* [Exercise directions]: Repeat precisely the span of lines below that opens with the line containing "A: The mean atomic volume is 18 A^3/atom." and closes with the line containing "Q: What does LDA", both included.

* [Material shown]:
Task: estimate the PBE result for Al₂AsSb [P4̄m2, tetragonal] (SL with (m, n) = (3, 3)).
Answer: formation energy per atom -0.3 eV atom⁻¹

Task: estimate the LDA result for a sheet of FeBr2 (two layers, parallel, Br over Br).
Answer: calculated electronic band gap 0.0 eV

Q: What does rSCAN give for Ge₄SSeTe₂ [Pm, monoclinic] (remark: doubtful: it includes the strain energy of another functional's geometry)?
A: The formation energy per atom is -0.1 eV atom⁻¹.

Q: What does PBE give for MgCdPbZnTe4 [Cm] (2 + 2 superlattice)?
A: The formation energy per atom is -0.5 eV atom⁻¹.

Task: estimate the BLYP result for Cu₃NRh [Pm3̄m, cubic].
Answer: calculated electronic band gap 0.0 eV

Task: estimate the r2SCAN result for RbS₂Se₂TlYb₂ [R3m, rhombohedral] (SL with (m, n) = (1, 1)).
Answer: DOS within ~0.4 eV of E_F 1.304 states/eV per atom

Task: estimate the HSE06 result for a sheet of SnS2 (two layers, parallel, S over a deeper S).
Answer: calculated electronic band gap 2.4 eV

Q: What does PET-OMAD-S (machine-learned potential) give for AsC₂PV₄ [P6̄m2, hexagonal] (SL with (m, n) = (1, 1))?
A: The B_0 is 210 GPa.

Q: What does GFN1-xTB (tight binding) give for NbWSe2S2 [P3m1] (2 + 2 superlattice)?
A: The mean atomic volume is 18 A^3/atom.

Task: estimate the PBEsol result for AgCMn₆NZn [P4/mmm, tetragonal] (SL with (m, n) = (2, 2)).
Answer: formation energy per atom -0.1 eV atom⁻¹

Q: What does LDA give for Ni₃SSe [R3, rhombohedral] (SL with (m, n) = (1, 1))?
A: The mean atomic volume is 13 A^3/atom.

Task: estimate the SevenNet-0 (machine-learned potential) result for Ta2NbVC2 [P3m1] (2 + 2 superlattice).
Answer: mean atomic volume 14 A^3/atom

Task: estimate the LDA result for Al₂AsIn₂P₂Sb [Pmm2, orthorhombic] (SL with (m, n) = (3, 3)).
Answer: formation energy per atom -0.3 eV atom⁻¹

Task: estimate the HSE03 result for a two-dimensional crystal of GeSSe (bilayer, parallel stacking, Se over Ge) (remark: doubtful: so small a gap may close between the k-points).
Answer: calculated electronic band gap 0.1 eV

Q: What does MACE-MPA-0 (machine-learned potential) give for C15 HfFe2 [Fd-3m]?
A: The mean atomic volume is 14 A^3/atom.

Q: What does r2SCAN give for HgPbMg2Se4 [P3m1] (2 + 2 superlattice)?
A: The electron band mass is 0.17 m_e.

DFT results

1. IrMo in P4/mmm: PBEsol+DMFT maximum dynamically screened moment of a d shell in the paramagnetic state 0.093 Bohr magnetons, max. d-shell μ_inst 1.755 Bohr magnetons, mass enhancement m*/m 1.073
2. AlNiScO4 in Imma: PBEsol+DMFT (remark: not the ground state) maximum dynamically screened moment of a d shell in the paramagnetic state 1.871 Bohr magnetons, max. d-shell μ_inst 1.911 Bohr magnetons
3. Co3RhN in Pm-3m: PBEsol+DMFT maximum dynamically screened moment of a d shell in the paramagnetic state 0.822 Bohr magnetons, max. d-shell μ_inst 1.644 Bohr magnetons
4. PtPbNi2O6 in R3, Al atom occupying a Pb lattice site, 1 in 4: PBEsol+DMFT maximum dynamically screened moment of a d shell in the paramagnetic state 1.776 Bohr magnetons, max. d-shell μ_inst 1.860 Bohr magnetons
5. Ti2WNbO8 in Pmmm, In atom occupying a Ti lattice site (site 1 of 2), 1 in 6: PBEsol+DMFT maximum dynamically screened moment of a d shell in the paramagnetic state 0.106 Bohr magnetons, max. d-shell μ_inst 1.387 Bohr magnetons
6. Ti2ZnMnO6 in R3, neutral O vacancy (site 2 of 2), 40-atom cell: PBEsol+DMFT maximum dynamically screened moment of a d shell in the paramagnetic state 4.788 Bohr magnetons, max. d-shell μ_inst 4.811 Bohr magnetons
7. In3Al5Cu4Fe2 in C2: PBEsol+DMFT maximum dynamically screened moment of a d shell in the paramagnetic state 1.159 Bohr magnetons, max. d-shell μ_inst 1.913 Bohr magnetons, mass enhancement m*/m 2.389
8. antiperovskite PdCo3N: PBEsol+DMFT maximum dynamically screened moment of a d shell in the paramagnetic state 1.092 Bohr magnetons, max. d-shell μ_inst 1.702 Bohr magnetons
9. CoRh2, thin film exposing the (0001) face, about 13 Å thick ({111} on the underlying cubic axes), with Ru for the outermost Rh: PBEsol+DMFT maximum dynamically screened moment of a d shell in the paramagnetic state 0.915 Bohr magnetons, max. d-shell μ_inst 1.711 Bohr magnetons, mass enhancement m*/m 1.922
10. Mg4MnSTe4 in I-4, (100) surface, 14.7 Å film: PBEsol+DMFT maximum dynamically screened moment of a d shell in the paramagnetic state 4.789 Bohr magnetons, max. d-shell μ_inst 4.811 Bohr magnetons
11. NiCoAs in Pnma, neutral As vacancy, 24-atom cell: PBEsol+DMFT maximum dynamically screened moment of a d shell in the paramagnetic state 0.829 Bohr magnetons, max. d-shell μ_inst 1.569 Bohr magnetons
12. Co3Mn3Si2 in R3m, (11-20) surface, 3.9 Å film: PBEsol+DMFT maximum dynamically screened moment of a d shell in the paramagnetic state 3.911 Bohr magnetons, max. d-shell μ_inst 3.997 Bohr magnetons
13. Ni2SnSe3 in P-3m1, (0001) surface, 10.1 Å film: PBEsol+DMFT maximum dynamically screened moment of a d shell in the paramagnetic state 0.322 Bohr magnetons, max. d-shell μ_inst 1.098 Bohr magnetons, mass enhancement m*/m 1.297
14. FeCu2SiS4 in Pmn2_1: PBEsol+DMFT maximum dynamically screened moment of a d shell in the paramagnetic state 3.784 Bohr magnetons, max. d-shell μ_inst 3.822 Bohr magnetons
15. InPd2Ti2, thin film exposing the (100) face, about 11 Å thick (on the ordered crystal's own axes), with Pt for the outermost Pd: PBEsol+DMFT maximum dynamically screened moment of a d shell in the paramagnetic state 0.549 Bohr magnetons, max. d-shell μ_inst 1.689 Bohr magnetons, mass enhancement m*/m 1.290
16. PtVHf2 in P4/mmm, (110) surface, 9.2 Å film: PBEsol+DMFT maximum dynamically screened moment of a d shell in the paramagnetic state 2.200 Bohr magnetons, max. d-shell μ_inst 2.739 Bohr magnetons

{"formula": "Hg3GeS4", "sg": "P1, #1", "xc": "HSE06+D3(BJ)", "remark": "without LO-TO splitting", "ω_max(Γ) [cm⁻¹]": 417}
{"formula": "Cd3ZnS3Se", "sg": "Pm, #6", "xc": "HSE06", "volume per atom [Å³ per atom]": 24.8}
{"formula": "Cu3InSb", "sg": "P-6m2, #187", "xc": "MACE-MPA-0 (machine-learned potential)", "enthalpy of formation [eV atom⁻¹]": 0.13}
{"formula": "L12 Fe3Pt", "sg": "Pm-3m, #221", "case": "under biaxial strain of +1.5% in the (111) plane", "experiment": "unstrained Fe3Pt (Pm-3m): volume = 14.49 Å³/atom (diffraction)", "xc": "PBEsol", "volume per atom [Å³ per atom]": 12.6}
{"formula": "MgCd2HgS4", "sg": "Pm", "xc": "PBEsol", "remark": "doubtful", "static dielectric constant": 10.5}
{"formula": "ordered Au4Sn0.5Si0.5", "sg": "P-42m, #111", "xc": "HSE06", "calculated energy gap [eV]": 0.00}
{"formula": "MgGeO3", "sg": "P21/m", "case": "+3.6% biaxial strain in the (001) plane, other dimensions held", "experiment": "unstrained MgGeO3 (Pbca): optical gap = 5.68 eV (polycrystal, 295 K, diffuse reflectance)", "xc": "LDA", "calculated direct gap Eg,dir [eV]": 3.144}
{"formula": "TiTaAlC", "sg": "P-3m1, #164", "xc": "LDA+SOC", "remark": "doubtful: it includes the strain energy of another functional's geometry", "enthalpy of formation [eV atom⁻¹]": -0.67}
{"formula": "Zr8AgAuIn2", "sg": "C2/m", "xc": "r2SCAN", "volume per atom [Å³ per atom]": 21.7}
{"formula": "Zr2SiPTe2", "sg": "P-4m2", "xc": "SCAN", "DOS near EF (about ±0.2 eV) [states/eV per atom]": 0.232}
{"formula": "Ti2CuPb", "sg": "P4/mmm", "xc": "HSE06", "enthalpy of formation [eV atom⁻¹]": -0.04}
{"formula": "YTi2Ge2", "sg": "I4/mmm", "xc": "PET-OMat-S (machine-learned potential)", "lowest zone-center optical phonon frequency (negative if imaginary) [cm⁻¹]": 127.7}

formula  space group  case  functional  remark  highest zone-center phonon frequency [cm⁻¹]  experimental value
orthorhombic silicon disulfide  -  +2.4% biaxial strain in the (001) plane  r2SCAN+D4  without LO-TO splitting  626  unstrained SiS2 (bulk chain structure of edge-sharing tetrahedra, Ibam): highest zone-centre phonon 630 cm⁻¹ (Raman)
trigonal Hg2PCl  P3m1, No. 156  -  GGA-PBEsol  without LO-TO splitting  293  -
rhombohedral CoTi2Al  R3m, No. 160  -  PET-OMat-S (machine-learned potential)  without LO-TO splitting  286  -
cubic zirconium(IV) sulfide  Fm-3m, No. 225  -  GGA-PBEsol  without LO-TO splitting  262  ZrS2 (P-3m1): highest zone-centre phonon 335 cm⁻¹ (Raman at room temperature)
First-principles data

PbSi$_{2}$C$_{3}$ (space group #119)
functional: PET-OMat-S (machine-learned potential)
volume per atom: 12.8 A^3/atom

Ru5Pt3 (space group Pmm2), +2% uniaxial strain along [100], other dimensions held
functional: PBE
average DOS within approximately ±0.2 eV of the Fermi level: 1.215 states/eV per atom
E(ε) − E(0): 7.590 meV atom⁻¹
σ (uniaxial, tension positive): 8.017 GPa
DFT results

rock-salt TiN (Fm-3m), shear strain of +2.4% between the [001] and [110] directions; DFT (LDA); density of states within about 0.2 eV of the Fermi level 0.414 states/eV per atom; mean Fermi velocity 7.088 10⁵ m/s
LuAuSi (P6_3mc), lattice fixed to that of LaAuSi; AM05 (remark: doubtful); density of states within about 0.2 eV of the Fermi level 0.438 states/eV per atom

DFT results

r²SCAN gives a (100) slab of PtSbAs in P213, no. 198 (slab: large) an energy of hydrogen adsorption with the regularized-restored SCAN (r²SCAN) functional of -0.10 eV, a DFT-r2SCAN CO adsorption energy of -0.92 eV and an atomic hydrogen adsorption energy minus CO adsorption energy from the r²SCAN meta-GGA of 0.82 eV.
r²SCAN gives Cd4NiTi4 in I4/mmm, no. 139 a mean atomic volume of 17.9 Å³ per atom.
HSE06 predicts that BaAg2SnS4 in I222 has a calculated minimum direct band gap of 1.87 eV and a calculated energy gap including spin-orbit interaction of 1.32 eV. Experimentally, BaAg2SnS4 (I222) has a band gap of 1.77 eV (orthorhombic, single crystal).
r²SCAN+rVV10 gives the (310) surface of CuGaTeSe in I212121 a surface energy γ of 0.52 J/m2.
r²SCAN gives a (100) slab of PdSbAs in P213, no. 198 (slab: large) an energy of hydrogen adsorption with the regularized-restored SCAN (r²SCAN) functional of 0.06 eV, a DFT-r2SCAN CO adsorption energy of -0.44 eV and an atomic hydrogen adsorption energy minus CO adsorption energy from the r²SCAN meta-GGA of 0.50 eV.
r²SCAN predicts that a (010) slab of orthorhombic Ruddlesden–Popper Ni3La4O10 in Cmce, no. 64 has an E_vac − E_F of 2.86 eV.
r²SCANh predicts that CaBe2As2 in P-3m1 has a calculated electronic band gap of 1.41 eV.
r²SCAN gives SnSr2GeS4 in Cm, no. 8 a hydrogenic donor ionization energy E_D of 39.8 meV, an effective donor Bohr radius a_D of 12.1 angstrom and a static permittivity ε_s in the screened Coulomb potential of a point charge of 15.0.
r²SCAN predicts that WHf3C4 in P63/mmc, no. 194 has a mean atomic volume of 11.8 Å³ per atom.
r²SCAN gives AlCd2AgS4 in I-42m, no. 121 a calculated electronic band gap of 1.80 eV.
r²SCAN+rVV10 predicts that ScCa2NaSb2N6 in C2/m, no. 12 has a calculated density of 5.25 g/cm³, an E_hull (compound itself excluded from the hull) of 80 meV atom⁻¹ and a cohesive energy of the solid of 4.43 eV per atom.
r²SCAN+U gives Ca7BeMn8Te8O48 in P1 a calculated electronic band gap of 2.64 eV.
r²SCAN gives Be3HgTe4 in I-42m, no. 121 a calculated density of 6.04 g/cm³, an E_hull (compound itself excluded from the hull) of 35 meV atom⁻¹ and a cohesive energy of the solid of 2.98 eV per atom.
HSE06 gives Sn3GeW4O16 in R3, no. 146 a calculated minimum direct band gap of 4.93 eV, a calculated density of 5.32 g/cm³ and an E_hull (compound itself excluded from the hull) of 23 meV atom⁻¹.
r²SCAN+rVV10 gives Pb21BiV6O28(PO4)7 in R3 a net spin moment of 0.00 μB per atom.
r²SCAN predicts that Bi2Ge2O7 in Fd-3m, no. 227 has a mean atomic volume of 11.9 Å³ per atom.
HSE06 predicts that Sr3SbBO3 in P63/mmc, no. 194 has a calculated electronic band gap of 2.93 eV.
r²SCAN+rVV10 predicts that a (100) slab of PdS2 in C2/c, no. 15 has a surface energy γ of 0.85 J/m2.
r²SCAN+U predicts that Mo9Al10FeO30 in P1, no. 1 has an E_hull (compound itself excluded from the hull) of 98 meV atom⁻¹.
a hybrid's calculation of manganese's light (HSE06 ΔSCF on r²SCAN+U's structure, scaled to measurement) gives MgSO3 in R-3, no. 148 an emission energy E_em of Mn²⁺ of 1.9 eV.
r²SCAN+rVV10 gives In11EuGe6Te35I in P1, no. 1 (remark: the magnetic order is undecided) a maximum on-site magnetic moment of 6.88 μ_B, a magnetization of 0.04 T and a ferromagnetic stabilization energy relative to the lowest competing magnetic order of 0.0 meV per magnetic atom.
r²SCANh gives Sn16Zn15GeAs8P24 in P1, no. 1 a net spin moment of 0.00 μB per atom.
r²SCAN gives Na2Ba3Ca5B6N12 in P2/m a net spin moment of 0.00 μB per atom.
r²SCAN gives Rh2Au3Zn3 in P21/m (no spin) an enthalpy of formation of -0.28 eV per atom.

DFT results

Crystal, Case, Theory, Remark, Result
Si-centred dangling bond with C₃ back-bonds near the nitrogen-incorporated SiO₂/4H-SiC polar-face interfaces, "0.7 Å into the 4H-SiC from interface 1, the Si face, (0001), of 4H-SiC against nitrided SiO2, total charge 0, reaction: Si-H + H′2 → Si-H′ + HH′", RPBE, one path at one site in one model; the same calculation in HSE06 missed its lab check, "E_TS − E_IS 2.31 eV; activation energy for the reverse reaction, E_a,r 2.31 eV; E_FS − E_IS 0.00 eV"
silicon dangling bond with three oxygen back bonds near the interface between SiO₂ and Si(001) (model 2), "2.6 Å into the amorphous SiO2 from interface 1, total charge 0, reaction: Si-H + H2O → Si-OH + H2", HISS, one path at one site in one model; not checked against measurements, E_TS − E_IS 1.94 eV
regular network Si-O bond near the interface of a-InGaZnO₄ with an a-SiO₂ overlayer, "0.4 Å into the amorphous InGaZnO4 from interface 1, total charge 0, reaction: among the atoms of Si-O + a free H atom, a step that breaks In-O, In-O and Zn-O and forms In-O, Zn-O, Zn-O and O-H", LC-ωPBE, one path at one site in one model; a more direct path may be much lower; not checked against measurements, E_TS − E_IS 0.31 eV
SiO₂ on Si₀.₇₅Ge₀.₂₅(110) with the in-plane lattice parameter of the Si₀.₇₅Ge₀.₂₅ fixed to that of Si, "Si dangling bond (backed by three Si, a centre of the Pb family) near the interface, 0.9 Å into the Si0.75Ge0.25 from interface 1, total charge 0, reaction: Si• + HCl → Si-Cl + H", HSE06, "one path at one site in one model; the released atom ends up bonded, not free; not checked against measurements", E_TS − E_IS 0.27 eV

* [Answer for this exercise]:
A: The mean atomic volume is 18 A^3/atom.

Task: estimate the PBEsol result for AgCMn₆NZn [P4/mmm, tetragonal] (SL with (m, n) = (2, 2)).
Answer: formation energy per atom -0.1 eV atom⁻¹

Q: What does LDA give for Ni₃SSe [R3, rhombohedral] (SL with (m, n) = (1, 1))?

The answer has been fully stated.